In relying on post-ratification history as a proper tool to discern constitutional meaning, Madison and Marshall make for a formidable duo. Moving from distant American history to more recent times, one can add Justice Scalia. Throughout his consequential 30-year tenure on this Court, Justice Scalia repeatedly emphasized that constitutional interpretation must take account of text, pre-ratification history, and post-ratification history—the last of which he often referred to as “tradition.” In his words, when judges interpret vague or broadly worded constitutional text, the “traditions of our people” are “paramount.”

So long as "tradition" isn't used as a substitution or analogue for "legislation" or "jurisprudence", I agree with Kavanaugh up to a point. There were a number of state and local gun laws enacted after the Civil War, for example, but many of them were either explicitly or implicitly meant to deprive freedmen from exercising their newfound Second Amendment rights. What should be seen as more in line with the tradition of the Second Amendment; armed citizen groups like the Union League that formed in the Deep South in the wake of the Civil War, or the Black Codes that were enacted with an eye towards disarming members of those groups in many southern states? 

Kavanaugh does squarely reject the idea of going back to an interest-balancing test, declaring that "one major problem with using a balancing approach to determine exceptions to constitutional rights is that it requires highly subjective judicial evaluations of how important a law is—at least unless the balancing test itself incorporates history, in which case judges might as well just continue to rely on history directly." 

As the Court’s decision today notes, Second Amendment jurisprudence is still in the relatively early innings, unlike the First, Fourth, and Sixth Amendments, for example. That is because the Court did not have occasion to recognize the Second Amendment’s individual right until recently. Deciding constitutional cases in a still-developing area of this Court’s jurisprudence can sometimes be difficult. But that is not a permission slip for a judge to let constitutional analysis morph into policy preferences under the guise of a balancing test that churns out the judge’s own policy beliefs.
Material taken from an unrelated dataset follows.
Bi5SbSe4 [Immm]
functional: ML-r2SCAN+rVV10
absorption cross section per unit volume of a small sphere in water from 400 to 700 nm: 8.86 μm²/μm³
Estimates, from a fitted model

# ML-estimated Debye temperature [K]; ML-estimated thermal conductivity κ [W m⁻¹ K⁻¹]; ML-estimated compression modulus [GPa]; ML-estimated highest zone-centre phonon frequency [meV]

So what does all this mean? Well, for starters, it's clear that a majority of the Court is unwilling to scrap the "text, history, and tradition" test, even if Barrett left the door open to refine that test going forward. That's good news, but as Justice Clarence Thomas pointedly noted in his dissent, by allowing historical statutes that are materially different in scope and intent to serve as analogues to Section 922(g)(8), the Court has given judges the green light to use highly questionable comparisons to uphold modern gun laws. 

Does that mean that the Supreme Court will always go along with that? Absolutely not. But even going back to Bruen, the Court has made it pretty clear that a historical twin isn't necessary to find a 21st century gun law constitutional. The justices rejected New York's "may issue" carry laws, but found "shall issue" licensing laws presumptively constitutional even though concealed carry permits (or carry permits in general) weren't around in 1791 or 1868. 

If the "text, history, and tradition" test is going to mean anything at all, then the Court needs to quit pussyfooting around the issue of what history is important and what constitutes a tradition of keeping and bearing arms. The 6-3 majority that complained in Bruen about lower courts intentionally ignoring its previous guidance failed to offer any more explicit direction in Rahimi, and instead has come up with an opinion that invites more abuses in the future.